Single tariffs window will curb many Customs checkpoints — Osinbajo


The proposed single tariffs window system by the Federal Government will curb the high incidence of multiple checkpoints by the Nigerian Customs and Nigerian Ports,
Vice President Yemi Osinbajo has said.
The Vice President was speaking at the first plenary session on “Access to Capital” at the Nigerian Economic Summit, NES 23, which opened on Tuesday in Abuja on the theme: “Opportunities, Productivity, and Employment: Actualizing the Economic Recovery and Growth Plan”.




Responding to a participant’s question whether it was possible for Nigerians to wake up to a new reality of our borders free of multiple Customs checkpoints, especially along the country’s eastern axis, the Vice President said although he would not say how soon, he assured Nigerians that the government was addressing the problem.
“It might not be tomorrow. But, we need to do more to check the problem. We have established the single tariff window process for import and export for Customs through the sea and airport borders. We will be able to see the impact in the next couple of months,” he said.
The Vice President, who said government was worried about several reports about the menace at Customs checkpoints, said the single window system was part of the government’s efforts to remove the bureaucratic bottlenecks militating against the ease of doing business in the country.




Aside the Customs checkpoint menace, Mr. Osinbajo said the government would also implement reforms at the National Agency for Foods Drugs and Administration Control, NAFDAC, and the Standards Organisation of Nigeria, SON to enhance effective operations.
On other factors militating against economic growth, like poor power supply, dilapidated roads and insufficient foreign exchange for importers, the Vice President said the government would continue to partner with the private sector to address the existing infrastructure deficit.
Despite having a N7 trillion budget this year, he said this was inadequate to address all the infrastructure challenges the country is having, stressing the need for continued collaboration with the private sector to address them.




Although the country has exited recession, Mr. Osinbajo said the country was not home yet.
“We are not there yet, but it is a sign that we are making significant progress. Our foreign exchange reserves has hit about $32 billion. We now have a dedicated window for investors and exporters called NAFEX (Nigerian Autonomous Foreign Exchange).
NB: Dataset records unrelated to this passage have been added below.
Relaxed point defects in La2Pd8B (Amm2)

Each is one defect in a periodic cell, named by the atoms that it adds and removes. Nearby atoms may have rearranged, and its site needn't be the most stable one. Unless it was free, the lattice is the bulk crystal's, which may come from another functional.

One interstitial H atom (B2HLa4Pd16), relaxed in r2SCAN with the lattice free:
23
Lattice="0.0123 0.0008 -5.3368 4.3388 -8.4611 7.9964 -17.3975 16.9193 -15.9728" pbc="T T T"
Pd -13.032 11.83 -16.228
Pd -15.102 12.693 -14.719
La -13.018 10.529 -13.484
B -10.969 8.475 -11.87
Pd -13.012 8.449 -10.914
Pd -10.851 6.733 -10.785
Pd -10.901 10.221 -10.79
H -8.288 6.885 -10.601
Pd -10.837 8.478 -8.625
La -8.695 6.411 -7.894
Pd -4.328 3.27 -7.834
Pd -6.62 4.253 -6.735
La -4.332 2.088 -5.235
Pd -8.708 5.096 -5.167
Pd -6.377 4.221 -4.065
B -1.903 0.035 -3.938
Pd -2.157 -1.687 -2.819
Pd -2.126 1.727 -2.816
Pd -4.397 0.119 -2.658
Pd -2.174 0.022 -0.655
La 0.037 -2.089 -0.185
Pd 0.005 -3.292 2.405
Pd 2.037 -4.258 3.922
Relaxed structures: Pb3SnHf2O9

In Pb3SnHf2O9 at 1.5 GPa, every Pb atom was replaced by Sr or Ba. Each began in the structure of Pb3SnHf2O9, and the atoms and the lattice relaxed at 1.5 GPa within its symmetry.

Pb3SnHf2O9 (P4/mmm), at 1.5 GPa, relaxed in PBEsol (GPAW):
{"group": "P4/mmm", "cell": {"a": 4.104, "c": 12.227}, "sites": [["Hf", "2h", 0.5, 0.5, 0.1677], ["O", "1c", 0.5, 0.5, 0], ["O", "2e", 0, 0.5, 0.5], ["O", "2h", 0.5, 0.5, 0.3361], ["O", "4i", 0, 0.5, 0.1671], ["Pb", "1a", 0, 0, 0], ["Pb", "2g", 0, 0, 0.3367], ["Sn", "1d", 0.5, 0.5, 0.5]]}

Sr3SnHf2O9 (P4/mmm), at 1.5 GPa, relaxed in r2SCAN (VASP):
{"group": "P4/mmm", "cell": {"a": 4.087, "c": 12.21}, "sites": [["Hf", "2h", 0.5, 0.5, 0.1673], ["O", "1c", 0.5, 0.5, 0], ["O", "2e", 0, 0.5, 0.5], ["O", "2h", 0.5, 0.5, 0.3348], ["O", "4i", 0, 0.5, 0.1668], ["Sn", "1d", 0.5, 0.5, 0.5], ["Sr", "1a", 0, 0, 0], ["Sr", "2g", 0, 0, 0.3358]]}

Sr3SnHf2O9 (P4/mmm), at 1.5 GPa, relaxed in PBEsol (GPAW):
{"group": "P4/mmm", "cell": {"a": 4.092, "c": 12.206}, "sites": [["Hf", "2h", 0.5, 0.5, 0.1677], ["O", "1c", 0.5, 0.5, 0], ["O", "2e", 0, 0.5, 0.5], ["O", "2h", 0.5, 0.5, 0.3357], ["O", "4i", 0, 0.5, 0.1671], ["Sn", "1d", 0.5, 0.5, 0.5], ["Sr", "1a", 0, 0, 0], ["Sr", "2g", 0, 0, 0.3367]]}

Ba3SnHf2O9 (P4/mmm), at 1.5 GPa, relaxed in r2SCAN (VASP):
{"group": "P4/mmm", "cell": {"a": 4.148, "c": 12.39}, "sites": [["Ba", "1a", 0, 0, 0], ["Ba", "2g", 0, 0, 0.3352], ["Hf", "2h", 0.5, 0.5, 0.1672], ["O", "1c", 0.5, 0.5, 0], ["O", "2e", 0, 0.5, 0.5], ["O", "2h", 0.5, 0.5, 0.3344], ["O", "4i", 0, 0.5, 0.1668], ["Sn", "1d", 0.5, 0.5, 0.5]]}

Ba3SnHf2O9 (P4/mmm), at 1.5 GPa, relaxed in PBEsol (GPAW):
{"group": "P4/mmm", "cell": {"a": 4.149, "c": 12.379}, "sites": [["Ba", "1a", 0, 0, 0], ["Ba", "2g", 0, 0, 0.3359], ["Hf", "2h", 0.5, 0.5, 0.1675], ["O", "1c", 0.5, 0.5, 0], ["O", "2e", 0, 0.5, 0.5], ["O", "2h", 0.5, 0.5, 0.3353], ["O", "4i", 0, 0.5, 0.1671], ["Sn", "1d", 0.5, 0.5, 0.5]]}

Relaxed structures from a DFT study of 3C-SiC (F-43m) with Bi on 3.12% of the C sites (1.5×10²¹ cm⁻³); periodic array of neutral dopants, at the undoped r2SCAN lattice

They can include metastable forms, forms that only their symmetry keeps from distorting, and reference structures, such as a clean host or a free molecule. Many lattices were held, and may come from another functional.

A doped cell (1 Bi, 31 C and 32 Si atoms), relaxed in r2SCAN on the undoped crystal's lattice:
64
Lattice="8.7134 0 0 0 8.7134 0 0 0 8.7134" pbc="T T T"
Si 4.374 0.005 0.008
Si 2.188 2.19 0.008
Si 6.502 2.212 0.007
Si 4.396 4.319 0.007
Si 8.71 4.341 0.008
Si 6.525 6.526 0.008
Si 8.453 0.262 0.266
Si 2.446 6.268 0.267
C 5.447 1.093 1.098
C 3.278 3.263 1.097
C 7.62 3.267 1.097
C 5.451 5.437 1.097
C 1.097 1.156 1.16
C 1.087 5.374 1.161
C 3.34 7.628 1.16
C 7.558 7.617 1.16
Si 2.188 0.005 2.194
Si 6.503 0.003 2.216
Si 4.36 2.176 2.18
Si 8.711 2.212 2.216
Si 2.188 4.319 2.216
Si 6.538 4.354 2.18
Si 4.396 6.528 2.215
Si 8.71 6.526 2.194
C 3.278 1.093 3.267
C 7.621 1.093 3.272
C 1.093 3.265 3.269
C 5.449 3.265 3.269
C 3.277 5.438 3.272
C 7.621 5.437 3.267
C 1.092 7.622 3.269
C 5.449 7.622 3.269
Si 4.396 0.003 4.323
Si 8.71 0.004 4.345
Si 2.188 2.212 4.322
Si 8.711 4.318 4.322
Si 2.188 6.527 4.345
Si 6.502 6.527 4.322
Si 6.538 2.176 4.358
Si 4.36 4.354 4.358
C 5.451 1.093 5.441
C 1.088 1.156 5.378
C 3.278 3.268 5.441
C 7.621 3.262 5.441
C 1.097 5.375 5.378
C 5.447 5.436 5.441
C 3.34 7.617 5.379
C 7.558 7.627 5.378
Si 2.445 0.262 6.273
Si 8.452 6.269 6.272
Si 6.525 0.004 6.53
Si 4.396 2.212 6.531
Si 8.71 2.189 6.531
Si 2.188 4.341 6.53
Si 6.503 4.318 6.531
Si 4.374 6.526 6.53
C 3.34 1.156 7.631
C 7.558 1.156 7.621
C 1.092 3.265 7.626
C 5.449 3.265 7.626
C 3.34 5.375 7.621
C 7.558 5.374 7.63
Bi 1.093 7.622 7.627
C 5.449 7.622 7.625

“We have recovered from the loss of over one million barrels per day when we came in. Now production is nearly 2 million barrels per day. Our debt overhang is daily being addressed as we pay our cash call arrears,” he said.
On the concerns of high interest rate, the vice president said the issue, which is as a result of the government borrowing from the local market, was being addressed through long tenure and cheaper loans.